Tuesday, January 6, 2009
Welcome to your post-apocalypse
So I finally saw the movie wall-E. And I've been thinking about how it fits in the lexicon of children's film and fiction. Which it so doesn't. I mean...stripped down, this is a movie about garbage, dystopia and solitude. Everything potentially familiar to children like cities, roads, houses, humans, and toys have disappeared, been covered with waste, or converted into square garbage-based-building-blocks. There is no greenery anywhere and it's pretty heavy-handedly explained that the familiar world has been destroyed by short-sighted human consumption. Human beings, meanwhile, have turned into amorphous, futuristic-wheelless-chair-bound, disconnected blobs living on a space outpost.
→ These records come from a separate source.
{"formula": "a-Si48N52 (at.%, 2.952 g/cm3)", "xc": "ML-DFT-r2SCAN", "remark": "a learned potential made the glass", "ε_s": 9.6}
{"formula": "tetragonal ordered CsYbSb0.5P0.5", "sg": "P4mm", "xc": "ML-r2SCAN+rVV10", "unscreened plasma frequency [eV]": 0.69}
{"formula": "a-Si0.51Sr0.26Ti0.23O1.353N0.258", "xc": "an ML model of a learned potential", "volumetric mass density [g/cm³]": 3.38}
{"formula": "NaSbO3–Na0.5K0.5NbO3 heterointerface on a (001) SrTiO3 substrate", "xc": "an ML model of a dielectric-dependent hybrid + spin-orbit coupling", "remark": "this method failed a lab check", "band offset VBM(NaSbO3) − VBM(K0.5Na0.5NbO3) [eV]": -0.77}
{"formula": "In0.5Al0.5As0.75Sb0.25–Ga0.875Al0.125Sb heterointerface on a (001) InAs substrate", "xc": "ML-HSE06 + spin-orbit coupling", "remark": "this method failed a lab check", "band offset CBM(Al0.125Ga0.875Sb) − CBM(In0.5Al0.5As0.75Sb0.25) [eV]": 0.34}
{"formula": "orthorhombic SrAcGaO4(111) surface", "sg": "P212121", "xc": "ML-DFT-r2SCAN", "specific surface energy [J m-2]": 1.11}
{"formula": "AcV3(BO3)4", "sg": "R3", "xc": "ML-r2SCAN+U", "electron band mass [m_0]": 17.3}
{"formula": "monoclinic K2La3Tl4Bi3Se12", "sg": "P21/c", "xc": "ML-r2SCAN+rVV10", "remark": "without LO-TO splitting", "highest Γ-point phonon frequency [cm^-1]": 184}
{"formula": "PtSb(10-10) grown on Nb3B4(001)", "xc": "ML-r2SCAN+rVV10", "remark": "this method failed a lab check", "work of interfacial separation [J m-2]": 2.99}
{"formula": "a-Sn4Te7S89", "xc": "ML-DFT-r2SCAN", "remark": "a learned potential made the glass", "ε_s": 6.57}
{"formula": "tetragonal YGaNi15SnAu7", "sg": "P4/mmm", "xc": "ML-DFT-r2SCAN", "unscreened plasma frequency [eV]": 3.34}
{"formula": "orthorhombic K2Co3F11", "sg": "Ama2", "case": "at 300 K", "xc": "ML-r2SCAN+U", "isotopically pure lattice thermal conductivity [W m⁻¹ K⁻¹]": 0.90}
{"formula": "tetragonal V5GaP(100) surface", "sg": "P4/mmm", "xc": "ML-DFT-r2SCAN", "adsorption energy of OOH calculated with the r²SCAN functional [eV]": 1.51}
{"formula": "Pd", "sg": "R-3m", "case": "dilute Ba solute", "xc": "ML-r2SCAN+rVV10", "impurity solution energy relative to its pure element [eV]": 0.25}
{"formula": "Sr6N3H2I", "sg": "P-3m1", "xc": "ML-GW (G0W0@HSE06)", "predicted electronic band gap [eV]": 3.43}
{"formula": "film of GaP(110) on SrTiO3(100)", "xc": "ML-r2SCAN+rVV10 with HSE06 band edges", "band offset VBM(GaP) − VBM(SrTiO3) [eV]": 2.18}
{"formula": "YCo5(0001) on a HfS2(0001) substrate", "xc": "ML-r2SCAN+rVV10 with HSE06 band edges", "remark": "this method failed a lab check", "φ_Bn [eV]": 0.26}
{"formula": "single-layer antimonene on a Fe(100) electrode", "xc": "ML-r2SCAN+rVV10", "rigid work of separation [J m-2]": 2.68}
{"formula": "interface between ScPt3 and Si(111)", "xc": "ML-DFT-r2SCAN", "interfacial energy σ [J m-2]": -0.14}
{"formula": "malayaite (SnCaSiO5)", "case": "tin vacancy defect (VSn), in the growth that favours it most", "xc": "ML-r2SCAN with HSE06 band edges", "remark": "further charges may be stable", "defect formation energy E^f for a mid-gap Fermi level [eV]": 5.86}
{"formula": "orthorhombic ordered Mg0.2Zn0.8O", "sg": "Cmc21", "xc": "ML-G0W0 with spin-orbit coupling", "predicted electronic band gap [eV]": 3.53}
{"formula": "cubic ordered Ga0.25In0.75", "sg": "Pm-3m", "case": "In_Ga–Ga_In double antisite, charge: 0", "xc": "ML-DFT-r2SCAN", "total energy change on exchanging the positions of two nearby atoms [eV]": 0.07}
{"formula": "Mn4AlGe3P8", "sg": "Pmm2", "xc": "ML-DFT-r2SCAN", "G [GPa]": 53}
{"formula": "amorphous As78Sr22 oxide", "xc": "ML-DFT-r2SCAN", "remark": "a learned potential made the glass", "predicted band gap E_g including band-tail states [eV]": 3.22}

Q: What does ML-r2SCANh give for Ca4P2O [I4/mmm]?
A: The average volume per atom is 22 Å³ per atom.

Task: estimate the ML-r²SCAN result for MoCo5Ni6 [C2/m].
Answer: DOS spin polarization at EF -51 %

Task: estimate the ML-r²SCAN result for Ti3N2P [P63/mmc].
Answer: total solar absorptance of an opaque surface 32 %

Task: estimate the ML-r²SCAN result for Sr(NO3)2 [P-1].
Answer: atomization energy per atom 4.4 eV per atom

Q: What does ML-r²SCAN give for Sr4Ti4CN7 [P-42m]?
A: The B/G is 2.2.

Q: What does ML-r²SCAN give for Na2LaNpO6 [Fm-3m]?
A: The density of states effective mass of holes is 8 m_0.

Task: estimate the ML-r2SCAN+rVV10 result for P21/c Ag2SiS3(001) on P42/mnm GeO2(100).
Answer: shortest nearest-neighbor distance across the interface 2.5 Å

Task: estimate the ML-r2SCAN+rVV10 result for BeO(11−20) (wurtzite type) with a Pb(111) overlayer (remark: this method failed a lab check).
Answer: work of adhesion (lesser of the work of separation and twice the metal surface energy) 0.32 J/m2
Estimates, from a fitted model

ML-estimated mean atomic volume [Å³]
Pb3S0.97Se0.03I3Br, 34.5
Cs4PrAs2WO13, 19.44
Na2In3NbS10Ag4, 22.5
Sr6P17Co3.3Mn2.7, 18.57
CsEuAsSe3, 32.6
Rb4Si8SeO20, 14.87
Ni2TeClF5, 15.16
NbZn2H7O4, 9.64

Properties predicted by machine learning for possibly hypothetical materials:

tetragonal Cl6Pb3Rb4Te3Tl2 in P4/mmm by ML-r²SCAN+rVV10 → effective mass of electrons along the crystallographic c axis 1.95 mₑ
Rb2CdBr2F2 in I4/mmm by ML-r²SCAN+rVV10 → me* in the ab plane 0.47 mₑ
SrCo2Ga in R-3m by ML-r2SCAN → total DOS at the Fermi energy 0.362 per eV per atom
orthorhombic Ag2CrSr2 in Immm by ML-r²SCAN+rVV10 → interband part of Im ε(ω) at a photon energy of 1 eV 28.6
tetragonal Ba6Ge7O48Ti14 in P-4c2 by ML-r2SCAN → density-of-states mass of conduction electrons 3.4 mₑ
orthorhombic C6In3Mo2Ti24Zr4 in Pmc21 by ML-r2SCAN → DFT+SOC formation energy -0.41 eV per atom
SnTeO4 in P-1 by ML-r²SCAN+rVV10 → largest frequency gap in the phonon band structure 14 cm^-1
orthorhombic Ba4CuZn3 in Pmm2 by ML-r2SCAN → interband part of Im ε(ω) at a photon energy of 0.75 eV 39.4
orthorhombic Ga4O8Ti in Pmm2 by ML-HSE06 → normal-incidence reflectance below the band gap 0.104
BeCrSnF6 in P1 by ML-r²SCAN+U → mdh* 13.8 mₑ
rhombohedral CaLa2Ni3Pt6 in R-3m by ML-r2SCAN → σ_abs/V for a small spherical nanoparticle in water at λ = 400–700 nm 15.6 μm²/μm³
monoclinic F2H2Te in C2/c by ML-r²SCAN+rVV10 → density-of-states mass of conduction electrons 1.84 mₑ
Approximate values from a learned model (not first-principles results).

| compound | theory | specific interfacial energy [J/m²] |
|---|---|---|
| PtTe deposited on InGaP<sub>2</sub>(110) | ML-r2SCAN | 0.42 |
| Re<sub>2</sub>P deposited on Si(110), with segregated S | ML-r2SCAN | 0.95 |
| LaSi2 on AlGaAs2(110) | ML-r2SCAN | 0.01 |
| NbSi2 on InAlAs2(001) | ML-r2SCAN | 1.48 |
| Ca deposited on AlGaN<sub>2</sub>(000-1) | ML-r2SCAN | -0.05 |
| Hf<sub>2</sub>Si deposited on β-Ga<sub>2</sub>O<sub>3</sub>(010) | ML-r2SCAN | -1.53 |
| MnSi deposited on InP(110) | ML-r2SCAN | 2.03 |
| Yb deposited on diamond(001) | ML-r2SCAN | 2.84 |
| VPd<sub>2</sub> deposited on α-Ga<sub>2</sub>O<sub>3</sub>(0001) | ML-r2SCAN | 1.15 |
| NiAs2 on CdSe(000-1) | ML-r2SCAN | 0.97 |
| InBi deposited on O-terminated diamond(001) | ML-r2SCAN | -1.89 |
| Pt3In on Ge(111) | ML-r2SCAN | -0.25 |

A fitted model's guesses for materials that may not exist.

ML-r2SCAN predicts that amorphous Si0.77La0.23OxNy (N/(N+O) = 0.13) (remark: a learned potential made the glass) has a formation energy of -2.8 eV/atom.
ML-r2SCAN predicts that amorphous Mg0.39Sc0.32Y0.29OxNy (N/(N+O) = 0.25) (remark: a learned potential made the glass) has a formation energy of -2.7 eV/atom.
ML-r2SCAN gives amorphous Mg0.78Si0.16Ti0.06O1.22 (remark: a learned potential made the glass) a formation energy of -2.9 eV/atom.
ML-r2SCAN predicts that amorphous In0.59Si0.18Ca0.19Ti0.04O1.515 (remark: a learned potential made the glass) has a formation energy of -2.5 eV/atom.
ML-r2SCAN gives amorphous Ta0.58Al0.28La0.14O2.08 (remark: a learned potential made the glass) a formation energy of -3.1 eV/atom.
ML-r2SCAN+D3 gives amorphous Ga17Si20Te63 (remark: a learned potential made the glass) a formation energy of -0.1 eV/atom.
ML-r2SCAN+D3 gives amorphous Si16As17S48Ga19 (remark: a learned potential made the glass) a formation energy of -0.5 eV/atom.
ML-r2SCAN predicts that amorphous Si0.68Al0.16Y0.16O1.84 (remark: a learned potential made the glass) has a formation energy of -3.1 eV/atom.
ML-r2SCAN predicts that amorphous Sr0.47Al0.44Si0.09O1.31 (remark: a learned potential made the glass) has a formation energy of -3.2 eV/atom.
ML-r2SCAN+D3 predicts that amorphous Ge31Se8Te61 (remark: a learned potential made the glass) has a formation energy of 0.0 eV/atom.
ML-r2SCAN gives amorphous Si0.56Ta0.27La0.17OxNy (N/(N+O) = 0.4) (remark: a learned potential made the glass) a formation energy of -2.3 eV/atom.
ML-r2SCAN+D3 gives amorphous Ge38S48Si14 (remark: a learned potential made the glass) a formation energy of -0.3 eV/atom.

Estimates, from a fitted model

For each compound: ML-estimated band gap energy [eV]; ML-estimated formation enthalpy [eV/atom]; ML-estimated average volume per atom [Å³/atom]
Cs2AgTb0.34Sb0.66Cl6 (Fm-3m): 2.98, -1.69, 31.0
SnTl2GeS4: 2.01, -0.44, 26.2
BaLaCuS3: 2.38, -1.97, 24.5
Ru0.2Os0.8Te2 (Pa-3): 0.28, -0.27, 21.8
SnTeS: 0.92, -0.34, 28.0
Y4ScGaS9: 2.33, -2.08, 21.7
Mg3Se2MoBr10: 2.02, -1.15, 29.4
CsCeS1.5O0.5: 2.50, -2.39, 29.9
Rb0.6K1.4ZrSi3S9: 2.87, -1.26, 24.8
PdCl4: 1.42, -0.41, 24.2
MgCr2O3.95Cu0.05: 3.06, -2.62, 10.34
Rb0.2Cs0.8PbF3 (Pnma): 4.43, -2.58, 21.8
Sc0.8Y0.2H3NCl3: 4.94, -1.42, 17.42
CsYS2: 3.89, -2.17, 28.8
Cu(FeN3)2: 1.24, 0.27, 9.67
Hf0.9Ti0.1SiO4: 5.42, -3.49, 10.75
ZnBi2Se4: 0.79, -0.45, 27.1
ZnSc2S1.8Se2.2: 1.63, -1.71, 22.3
K3La0.98Ce0.02Ta2O8: 4.71, -2.99, 16.28
InSb0.78P0.22: 0.25, -0.18, 32.0
Al0.95In0.05N: 5.43, -1.55, 10.68
CuGa0.7In0.3Se2: 1.40, -0.55, 22.5
Ag2ZrTeO6: 2.60, -1.67, 12.46
La2CaIr5O14: 0.35, -1.79, 12.50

Neural-network predictions for real and hypothetical materials.

ML-r2SCAN+rVV10 run on rhombohedral NdAlO3(10-11)/monoclinic ZrSe3(001) interface (remark: this method failed a lab check) finished: work of interfacial separation = 0.4 J m-2
ML-r2SCAN+rVV10 run on amorphous silicon boron scandium oxide (Si0.55B0.31Sc0.14O1.775) (remark: a learned potential made the glass) finished: density (d) = 2.3 g cm⁻³
ML-HSE06 with spin–orbit coupling run on interface of Al0.125Ga0.875As0.5625Sb0.4375 with GaSb on a (001) InP substrate (remark: this method failed a lab check) finished: Ec(GaSb) - Ec(Al0.125Ga0.875As0.5625Sb0.4375) = 0.3 eV
ML-HSE06 with spin–orbit coupling run on interface of InGaP (In content 43.75%) with In0.375Al0.625As0.8125Sb0.1875 on a (110) In0.875Al0.125As substrate (remark: this method failed a lab check) finished: Ec(In0.375Al0.625As0.8125Sb0.1875) - Ec(In0.4375Ga0.5625P) = 0.4 eV
ML-r2SCAN+rVV10 run on rhombohedral BaCdInSn2Bi8 in R3m, neutral bismuth vacancy defect (Vac_Bi), Bi-rich finished: formation enthalpy = 0.4 eV
ML-r²SCAN run on crystalline MoNi/a-ZrO2 interface, with 7 O/nm² at the interface (remark: a learned potential made the glass; this method failed a lab check) finished: effective work function (EWF) = 4.8 eV
ML-r²SCAN run on trigonal AcZrSbO6 in P-31c, neutral actinium vacancy defect (Vac_Ac), Ac-rich finished: formation enthalpy = 15.1 eV
ML-r²SCAN run on NiCuZnAl in P4mm finished: bulk modulus K = 153 GPa
ML-DD-RSH-CAM run on AgCuWS4 in I222, W on S's site (remark: further charges may be stable) finished: (0/-) thermodynamic transition level above the valence band edge = 2.0 eV
an ML model of the study of a defect (r2SCAN, against HSE06's band edges) run on triclinic K2PbO2 in P-1, nitrogen replacing oxygen (N_O) (remark: further charges may be stable) finished: mid-gap defect formation energy in the most favourable chemical-potential limit = 2.9 eV
ML-r2SCAN+U+rVV10 run on monoclinic Ni(NO3)2·2H2O in P2_1/c finished: conduction-band effective mass = 9 mₑ
ML-r2SCAN+rVV10 run on single-layer SnS contacted by RhTe2 finished: Wad (unrelaxed) = 0.4 J m-2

They perpetually use Facebook and shop using the digital screens attached to their wheelfree-chairs. And drink Big Gulps. Human babies live in incubators tended to by robots. Only wall-E displays anything like a familiar "humanity" or a childlike interest in the world around him. If this were not animated, it would be the bleakest, grossest, saddest movie of the year. wall-E lives in a battered bunker, his playthings are beloved, muck-covered cast-offs, and he comforts himself by singing along to grainy videos of Hello Dolly and cuddling his pet cockroach. Then he goes to space and uncovers a plot to keep the blobs away from earth forever because the garbage problem is unsolvable. And he finds love. With another robot. Who is 800 years younger than him. So, as plots go, you know, GLARGH! When I was growing up, I remember my first glimpses of dystopian society: Logan's Run. Planet of the Apes. Westworld. What strikes me is that I was frequently drawn to dystopian film and literature because it was so completely opposite from my own childhood. The order and straightforwardness of my world made these films ludicrous and therefore enjoyable. Although my family believed in a pending religious apocalypse, it was clear there wasn't much concrete about that. Jesus rising in the East like the sun? 1000 years of war? 2 years of food will keep us safe? Oh...kay. I wonder what my kids think about this movie. It's almost impossible to chat with them about the grimmer aspects, and they both think wall-E is cute. Which he is. Scarred little freak. What do you think? Is wall-E part of the Soilent Green lexicon, or more Bugs Life? Did you see it? Did you like it?